When NoSQL isn't enough, but SQL is too much
Sometimes we need not only the performance of NoSQL transactions, but the analytical power of SQL engines; how can we get the best of both worlds?
Charles works at YottaDB, a free/open source database startup with a rich heritage of unique database designs, as a technology guru; all to say, he spends his days writing code, working with new technology, and performing minor feats of software black magic. Prior to YottaDB, Charles spent a great deal of time studying the complexity of software engineering at Rensselaer Polytechnic Institute, with a particular interest in gaining insights to the impact software complexity has on education and contributions diversity.

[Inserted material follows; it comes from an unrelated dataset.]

0.94 -2.68 6.96; Si -3.21 -1.19 -6.70; Si -0.18 1.03 -7.49; Co -1.06 -1.23 -7.54; Co 2.05 -3.44 -6.59; Co -2.33 -3.46 -6.58; Si 3.40 -4.73 -5.20; Si 2.03 6.21 -4.36; Si -2.39 6.20 -4.36; Si -3.20 3.21 -6.62; Ta 0.77 -6.60 4.52; Co -0.12 6.25 -5.24; Si -0.20 -3.39 -7.44; Si 5.51 -5.62 -2.22; Ta -5.65 3.90 4.48; Co -1.06 3.15 -7.50; Ta 3.93 -2.55 6.79; Ta -3.72 2.61 6.97; Co 3.32 -1.23 -7.54; Ta -2.14 -6.63 4.59; Co 5.51 -4.68 -4.31; Si -5.37 4.04 -5.19; Si 4.20 1.02 -7.49; Ta -1.74 5.13 6.76; Co 2.06 5.33 -6.53; Ta -1.03 -5.27 6.84; Si 1.18 -5.59 -6.58; Co -2.33 5.32 -6.52; Co 3.33 3.15 -7.49; Ta 1.79 -5.32 6.81; Ta 3.73 -6.56 4.59; Ta 1.24 5.19 7.05; Co 1.12 -0.31 -8.82; Co -1.09 1.20 8.86; Si -1.78 -1.06 8.86; Si -0.18 5.36 -7.39; Ta -6.44 6.48 -0.11; Si 4.18 -3.39 -7.44; Si 2.39 -1.17 8.82; Si 2.01 1.84 -8.87; Si 1.20 1.21 9.12; Co -4.52 6.26 -5.24; Si -2.38 1.83 -8.88; Si 1.99 -2.56 -8.82; Co -1.06 -5.64 -7.44; Co -3.26 -0.30 -8.82; Si -2.39 -2.56 -8.81; Co 3.46 1.29 8.77; Co -0.99 -3.26 8.91; Co 1.13 4.05 -8.77; Si -1.91 3.49 8.89; Co 0.30 -0.97 9.70; Ta -4.63 5.16 6.86; Si -1.03 -0.36 -9.70; Si 2.68 3.55 8.84; Co 3.32 -5.64 -7.44; Co -0.14 1.88 -9.74; Co 1.13 -4.72 -8.73; Co -0.14 -2.50 -9.68; Ta 4.69 -5.25 7.12; Co 0.33 3.39 9.49; Co 3.23 -3.35 8.95; Si -3.23 1.17 9.54; Co -3.25 4.05 -8.77; Si -4.56 5.37 -7.40; Si 3.37 -0.35 -9.68; Si -3.27 -3.21 9.18; Si 5.56 -5.59 -6.57; Si 1.12 -3.27 9.68; Co -4.15 -1.02 9.51; Si -1.00 4.00 -9.64; Co -0.88 5.72 8.94; Si -1.01 -4.75 -9.56; Si -2.03 -5.37 9.09; Co 4.24 -2.49 -9.66; Co -4.52 1.88 -9.75; Si 2.01 6.18 -8.77; Si 2.56 -5.42 9.17; Si 3.38 3.99 -9.65; Si -2.37 6.18 -8.78; Si -1.01 0.31 11.03; Co -4.04 3.48 9.75; Co 0.29 -5.40 9.76; Si 1.16 -1.19 -11.05; Si 3.36 -4.76 -9.58; Co 2.07 0.95 -11.00; Co -1.93 -1.95 10.96; Si 1.19 5.56 9.76; Co -2.35 0.94 -11.04; Co 5.50 -4.72 -8.71; Co -1.87 2.49 10.98; Co 2.50 -1.92 11.00; Si 3.35 0.33 10.94; Si -3.16 5.60 9.48; Co 2.48 2.47 10.92; Co -0.14 6.22 -9.63; Si -3.21 -1.20 -11.11; Co 2.03 -3.44 -10.92; Co -2.32 -3.43 -10.87; Si 1.19 3.17 -11.13; Si -1.04 -4.07 11.11; Si -3.20 3.18 -11.07; Co -5.40 5.75 9.02; Si -0.98 4.68 11.07; Co 4.67 -5.32 9.93; Co -4.52 6.23 -9.63; Co 2.04 5.31 -10.94; Si 3.36 -4.06 11.19; Co -2.31 5.31 -10.93; Si 1.17 -5.60 -10.97; Co -1.90 -6.29 11.16; Co 2.49 -6.37 11.15; Si -5.39 4.71 11.12; Si 5.56 -5.59 -10.90"}, "notes_on_the_results": {"doubts": ["In r²SCAN, at the interface, the cell without the guest is magnetic, which may be an artefact."]}, "run_times": ["relaxations with the learned potential PET-MAD, which propose the guest's sites, 3 runs (128 to 204 atoms): 273 to 371 s each on 16 vCPUs (AMD EPYC).", "r²SCAN relaxation, 2 runs (128 to 129 atoms): 131 to 230 s each on 8 vCPUs (AMD EPYC).", "r²SCAN single point, with a search for lower electronic states, in the DFT code, 4 runs (128 to 205 atoms): 32 to 359 s each on one H200.", "r²SCAN single point, with a search for lower electronic states, in the DFT code (129 atoms): 1,040 s on 16 vCPUs (AMD EPYC).", "PBEsol stresses of the perfect crystal, for its lattice, in the DFT code (8 atoms): 11 s on 16 vCPUs (AMD EPYC).", "PBEsol single point, with a search for lower electronic states, in the DFT code (129 atoms): 360 s on 16 vCPUs (AMD EPYC).", "PBEsol single point, with a search for lower electronic states, in the DFT code (128 atoms): 21 s on one H200.", "RPBE stresses of the perfect crystal, for its lattice, in the DFT code (8 atoms): 11 s on 16 vCPUs (AMD EPYC).", "RPBE single point, with a search for lower electronic states, in the DFT code (129 atoms): 407 s on 16 vCPUs (AMD EPYC).", "RPBE single point, with a search for lower electronic states, in the DFT code, 6 runs (128 to 205 atoms): 24 to 101 s each on one H100.", "r²SCAN relaxation, 2 runs (204 atoms): 19 to 52 s each on one H200.", "r²SCAN relaxation, 11 runs (204 to 205 atoms): 295 to 1,078 s each on 16 vCPUs (AMD EPYC, Intel Xeon, Intel Xeon 6975P-C).", "r²SCAN single point, with a search for lower electronic states, in the DFT code, 4 runs (205 atoms): 109 to 156 s each on one H100.", "r²SCAN single point, with a search for lower electronic states, in the DFT code, 4 runs (205 atoms): 209 to 2,740 s each on 32 vCPUs (AMD EPYC, Intel Xeon).", "PBEsol single point, with a search for lower electronic states, in the DFT code, 5 runs (204 to 205 atoms): 29 to 127 s each on one H100.", "r²SCAN relaxation, 3 runs (205 atoms): 1,522 to 3,097 s each on 32 vCPUs (AMD EPYC 9755, Intel Xeon).", "r²SCAN relaxation, 3 runs (204 to 205 atoms): 52 to 54 s each on one H100."]}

Recent years have seen a massive rise in the prevalence of NoSQL technologies, despite the yelling and screaming of academics. Much of the popularity of these systems stems from the performance gains they have over SQL due their ability to directly manipulate data, without needing to go through a SQL engine. This is particularly important for ACID transaction processing: where a SQL engine would need complex logic to ensure that no touched rows are updated during the transaction, a simpler NoSQL engine can do a transaction with more ease. However, academics warn that in the end, we will need SQL to get the complex-query performance and flexibility required for any meaningful analytic on the data we store in these databases. But since when do academics get things right?
As it turns out, they got lucky this time. Users of these NoSQL engines have discovered that, although not needed for performance critical operations such as transaction processing, SQL is needed to perform meaningful analytic using much of the tooling available. In response to this new demand, many NoSQL engines have started adding support for SQL queries. However, implementing these SQL engines can be quite a task, especially as one attempts to generate code to fetch information from these data stores that is not only correct, but also performant. For many implementations, we hit difficulties when we examine more interesting SQL features, such as outer joins, sub queries, and set operations. Of course, the task of writing a query optimizer is a research area in and of, itself; decades of research has gone into the topic, and it is still alive and well. How can these new systems and developers utilize these expansive databases of research to make things run better?
YottaDB (https://yottadb.com/) is an free/open-source NoSQL data store with full support for transaction processing, whose codebase has long been used for mission-critical applications in banking and healthcare. It stores data in a hierarchical fashion, delivering blazing performance for simple (such as setting a value, or verifying that a key does or doesn't exist) and complex (such as ACID transactions across many tables) operations by providing primitives to iterate over the hierarchy and features to enable transaction processing.
This presentation discusses the process of implementing the SQL engine for YottaDB - an engine which provides a complete SQL '92 SELECT implementation, along with numerous optimizations to give exceptional analytical performance, in addition to the performance benefits we see from the YottaDB NoSQL engine. We discuss the pipeline that a SQL query goes through, from being parsed to rendered as machine-executable code. Time permitting, a deep delve into some of the optimizations the engine does will provide insights not only into YottaDB, but also into performance constraints of all existing SQL implementations.
- 45 min
- LinuxFest Northwest 2019